Platitudes. I’m not very good at them. Granted, not as bad as a dear friend’s mom is at idioms which she mixes in the most delightful ways (“you made your bed, now eat it” AND “you buttered your bread, now lie in it”:). I’m mostly not good at them because, while by definition they are supposed to be concise and witty statements of truth, they, also by definition, are pretty low on the complexity scale. So, when I use them, I tend to, unhelpfully I admit, follow them up with a paragraph of words trying to get at what I think I’m really trying to say, eventually so bogged down that I’m not clarifying anything at all. I suppose I just need to learn to get on with it, which is rather the idea of this post. What does it mean to “get on” with it? What is the journey?
For the last two weeks, I’ve done NO weaving. none. zilch. My crafting life was totally and completely taken over by the Winter Olympics and a follow-a-long event with my Guild. We all picked projects to complete during the weeks of the games, trying new challenges or facing old defeats! I could have chosen a weaving event, but decided to knit a sweater and try steeking (google that, it’s cool) for the first time because that was more portable, increasing my chances of success.
It was great fun; however, in the back of my mind, the whole time, I kept thinking, “but what about that next weaving project I’m supposed to be doing?” Platitudes like the ones above came to my mind. I wanted to enjoy the Olympics instead of thinking, “if I can just get this project done, then I can get to the next one”. It’s the same advice I used to give myself back when I hated warping the loom (getting it ready for weaving). Usually, warping a loom takes FAR longer than actually weaving the project. I had even naively said that I would never weave because setting up the loom looked like such devious torture invented by fiber masochists.
So, I would try to enjoy the journey. I would tell myself all the right things.

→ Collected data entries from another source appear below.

crystal & space group & case & method & calculated band gap [eV] & observed \\
\hline
In3Al2P5 & I-4m2, #119 & - & DFT (r2SCAN) & 1.7 & In3Al2P5 (alloy, P63mc): band gap 2.23 eV (nanostructure, 300 K, photoluminescence) \\
(11-20) Ti2InN surface & R3m, #160 & 6.1 Å thick film & DFT (PBEsol) & 0.0 & bulk Ti2InN (Cr2AlC type, P63/mmc): band gap 0 eV (a metal, no gap) \\
(11-20) La3Bi2S surface & P-3m1, #164 & 8.9 Å thick film & DFT (PBEsol) & 0.0 & - \\
NbGaF6 & - & thin (001)-oriented layer, ~13 Å thick, indexed on the ordered crystal's axes, outermost F replaced by Cl & WC & 2.9 & - \\
(110) Ag4Si surface & P-421c, #114 & 7.7 Å thick film & hybrid DFT (HSE06) & 0.0 & - \\
BaCaScTaO6 & F-43m, #216 & - & hybrid DFT (HSE06) & 4.7 & - \\
(010) Pb3S2Te surface & C2/c, #15 & 13.0 Å thick film & LAK & 1.3 & - \\
NiSn & P6/mmm & (10-11) surface, 11.4 Å film & r2SCAN+rVV10 & 0.0 & - \\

Look at that massive, beautiful warp just waiting there, so full of potential and possibilities, imagine what it will turn into once you weave it. Think about the fantastic final cloth. Warps are the very epitome of newness and transformation and metamorphosis – enjoy it! And I was successful in these thoughts?…

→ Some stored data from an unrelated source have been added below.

formula, space group, case, functional, remark, highest phonon wavenumber at q = 0 (without LO–TO splitting) [cm^-1], observed
CdI2-type SnSe2, -, -1.5% [1-100] uniaxial strain, revPBE+D3(BJ), without LO-TO splitting, 245, -
Ca2TiSnO6, P4mm, on the lattice of Pb2TiSnO6, GGA-PBEsol, without LO-TO splitting, 775, -
Hf2TiS3Se3, "P3m1, #156", -, PET-OMAD-S+D3(BJ) (machine-learned potential), without LO-TO splitting, 341, -
Zn3In2GeO8, "Cm, #8", -, SevenNet-0 (machine-learned potential), without LO-TO splitting, 711, -
cubic SrTiO3, "Pm-3m, #221", +0.8% [111] uniaxial strain, rigid-ion Morse (force field), without LO-TO splitting, 692, "unstrained SrTiO3 (cubic perovskite, Pm-3m): highest zone-centre phonon = 544 cm⁻¹ (single crystal, 300 K, infrared ellipsometry)"
delta-WN, P-6m2, at 16 GPa, PET-MAD-S 1.6 (machine-learned potential), without LO-TO splitting, 483, -
L12 HfRh3, -, under biaxial strain of -1.2% in the (001) plane, rev-vdW-DF2, without LO-TO splitting, 213, -
PTaO4, Cmmm, -, PET-OMAD-S (machine-learned potential), without LO-TO splitting, 767, -
MoAl, Cmmm, +3% uniaxial strain along [100], GGA-PBEsol, without LO-TO splitting, 358, -
ScInSiS, P3m1, -, r2SCAN+rVV10, without LO-TO splitting, 330, -
Pt2ZnSe3, P-3m1, -, PET-OMat-S (machine-learned potential), without LO-TO splitting, 234, -
MnZnTe2, "P-3m1, #164", -, optB88-vdW, not the ground state; without LO-TO splitting, 160, -
PbZnSeTe, P3m1, -, GGA-PBEsol, without LO-TO splitting, 204, -
NbW2, "Fmmm, #69", -, GGA-PBEsol, without LO-TO splitting, 225, -
Mg2CdZn3S6, P3m1, -, MACE-MPA-0 (machine-learned potential), without LO-TO splitting, 355, -
ZnSn4S5, "I4/mmm, #139", -, SevenNet-l3i5 (machine-learned potential), without LO-TO splitting, 298, -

First-principles data

thin-film Al0.67Sc0.33N(0001) capacitor (wurtzite phase, SrO-terminated SrMoO3(001) electrodes, short-circuited), 8 cation planes thick, ordered alloy with zigzag chains of the rarer cation, cubic perovskite SrMoO3 strained to fit the film, abrupt single-domain model, at the interface that the polarization points toward / r²SCAN+rVV10 (remark: not checked against measurements; an electrode reconstructed) / areal density of Sc(film)–Sr(electrode) contacts: 7.2 per nm² / minimum distance between Sc in the film and Sr in the electrode: 3.34 Å / mean interfacial bond length between film Sc and electrode Sr: 3.58 Å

…uh, nope. Still just looked like work to me! So instead of thinking about the warp as a journey I tried to think of it as the destination. Trying to enjoy the journey is still thinking of it as a “going to”. I don’t think I would have ever learned to enjoy warping if I’d only thought of it as something that got me somewhere else. Even when you know that the getting “there” can be completely enjoyable, it still isn’t “there”. Enjoyment finally came when I realized I would warp a loom even if I was never going to weave that warp at all.
I suppose, ultimately, that’s what people really mean when they say, “enjoy the journey.” I’ve once again spent many paragraphs bogging it down. Time to get on with it. Let’s go warp that loom.